* _PROBLEM STATEMENT_
Answer these questions from the text on decision-making below.
1. When does a choice between two options seem more daunting?
2. Which series is the text part of?
3. What did the writer's habit of avoiding decisions grow into over the years?

* _QUOTED PASSAGE_
How To Make Decisions Easily

Very few of us find it easy to make decisions in life, and the more important the possible outcome is to us, the more daunting the choice between two options seems to be. Decisions affect our lives in various ways – some of them predictable, others not so much. Consequently, it is only natural that making decisions sometimes gives us anxiety. Fortunately, though, this is entirely unnecessary, and luckily for us, learning to make choices without worries is easy and fun.

This post is a part of the The Beauty Of… series which concentrates on shifting our focus away from the negatives in life and towards finding the positives and improving certain aspects of a situation so that we will actually enjoy it.


: Importance Of Decision-Making :

For the longest time, I belonged to the group of people who avoid making decisions whenever possible.

It started small without me even noticing it, and over the years it somehow grew into a full-blown inability to make even the most minuscule decisions without worrying about making the wrong choice.

* _MATERIAL SUPPLIED_

Computed values

According to DFT (PBEsol), a sheet of TaWSe₄ has a DOS within ~0.2 eV of E_F of 0.556 states/eV per atom.

At the DFT (r2SCAN) level, B2 YZn [Pm-3m] shows a DOS within ~0.2 eV of E_F of 0.912 states/eV per atom and a mean Fermi velocity ⟨v_F⟩ of 3.749 10⁵ m/s.

According to DFT (PBE), W₃Pt [Pm3̄m] (keeping the Fe₃Pt lattice) has a DOS within ~0.2 eV of E_F of 0.600 states/eV per atom and a mean Fermi velocity ⟨v_F⟩ of 8.101 10⁵ m/s.

At the DFT (PBEsol) level, VOTe [Pmn2₁] (keeping the VOSe lattice) shows a DOS within ~0.2 eV of E_F of 0.574 states/eV per atom, a spin polarisation in the vicinity of the Fermi level of 38.63 % and a highest spin moment of any atom of 1.569 μB.

At the DFT (PBE) level, Hf₂Ge [I4/mcm] (-2% biaxial strain parallel to (001)) shows a DOS within ~0.2 eV of E_F of 0.407 states/eV per atom and an average of the two in-plane principal stresses (tension taken as positive) of -6.162 GPa.

According to DFT (PBEsol), PtNi3SiGe3 [Pm] (-1.2% biaxial strain in the (001) plane) has a DOS within ~0.2 eV of E_F of 0.348 states/eV per atom, an E_strain of 3.174 meV atom⁻¹ and an average of the two in-plane principal stresses (tension taken as positive) of -2.972 GPa.

According to PW91, Cu6P3As [R-3m] (remark: doubtful) has a DOS within ~0.2 eV of E_F of 0.599 states/eV per atom.

According to RPBE, MnNiSSe [Pmc21] has a DOS within ~0.2 eV of E_F of 0.398 states/eV per atom, a spin polarisation in the vicinity of the Fermi level of 84.76 % and a highest spin moment of any atom of 3.367 μB.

Simulation summary

Q: What does DFT-r2SCAN give for a neutral Cl vacancy in YH2Cl in P6/mmm (32-atom cell, from the pure elements)?
A: The formation energy is 4.78 eV.

Q: What does HSE03 give for the Ag1 Au1 K2 S2 (100) surface in C2/m (12.1 Å film)?
A: The computed smallest direct gap is 2.723 eV.

Task: estimate the PET-OMAD-S+D3(BJ) (machine-learned potential) result for the double perovskite Ba2CaTeO6 (110) surface (8.9 Å film).
Answer: surface energy 1.48 J/m2

Q: What does r²SCAN+rVV10+SOC give for Mg14InSn in P4/mmm?
A: The density of states within about 0.4 eV of the Fermi level is 0.386 states/eV per atom.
in the hybrid HSE06, Y2CTe in P63/mmc, No. 194 is found to have an off-diagonal share of the lattice thermal conductivity at 300 K in an HSE06 BTE calculation of 3.49 % and an average phonon broadening relative to mode frequency at 300 K from the BTE with the HSE06 hybrid functional of 2.43 %. Within Boltzmann equation in the hybrid HSE06, VOF in Pmn21, No. 31 is found to have an off-diagonal share of the lattice thermal conductivity at 300 K in an HSE06 BTE calculation of 5.77 % and an average phonon broadening relative to mode frequency at 300 K from the BTE with the HSE06 hybrid functional of 1.23 %. ordered Mg0.25Zn0.75O in R3m, No. 160 was studied in Boltzmann equation in the hybrid HSE06, where its off-diagonal share of the lattice thermal conductivity at 300 K in an HSE06 BTE calculation equals 1.44 %, its ratio of maximum to minimum directional lattice thermal conductivity at 300 K from the Boltzmann transport equation with HSE06 equals 1.40, its lattice thermal conductivity along the least conductive direction at 300 K (BTE, HSE06) equals 29.21 W m-1 K-1, its average phonon broadening relative to mode frequency at 300 K from the BTE with the HSE06 hybrid functional equals 0.80 % and its orientation-averaged phonon thermal conductivity at 300 K calculated with the HSE06 hybrid functional equals 37.0 W m-1 K-1. ErZn3P3 in P63/mmc, No. 194 was studied in Boltzmann equation in the hybrid HSE06, where its off-diagonal share of the lattice thermal conductivity at 300 K in an HSE06 BTE calculation equals 5.31 %, its ratio of maximum to minimum directional lattice thermal conductivity at 300 K from the Boltzmann transport equation with HSE06 equals 4.50, its lattice thermal conductivity along the least conductive direction at 300 K (BTE, HSE06) equals 1.09 W m-1 K-1, its average phonon broadening relative to mode frequency at 300 K from the BTE with the HSE06 hybrid functional equals 4.16 % and its orientation-averaged phonon thermal conductivity at 300 K calculated with the HSE06 hybrid functional equals 3.63 W m-1 K-1. TlP5 in Pmc21, No. 26 was studied in Boltzmann equation in the hybrid HSE06, where its off-diagonal share of the lattice thermal conductivity at 300 K in an HSE06 BTE calculation equals 20.00 %, its average phonon broadening relative to mode frequency at 300 K from the BTE with the HSE06 hybrid functional equals 7.10 % and its orientation-averaged phonon thermal conductivity at 300 K calculated with the HSE06 hybrid functional equals 0.70 W m-1 K-1.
First-principles data

According to r²SCAN, Si substituting for Ti at the coincidence interface of C54 TiSi2(001) with Ru(0001) (one antisite atom per 0.79 nm², matched at 1:3 surface cells, rotated by 29.9°, Ru strained by 2% and 1.4%, with a the shortest axis and c the longest) (remark: this method missed its lab check; an idealized interface, with no sites tried inside the Ru; the conductor would break within itself first) has a Rice-Wang change in the work of separation per antisite atom, antisite on the Ru fracture surface (negative if embrittling) of -1.71 eV and a change in the work of separation per area (antisite atom on the Ru fracture surface) of -0.35 J/m².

* _EXERCISE OUTPUT_
1. When the possible outcome is more important to us.
2. The series called "The Beauty Of…"
3. A full-blown inability to make even the smallest decisions without worrying about making the wrong choice.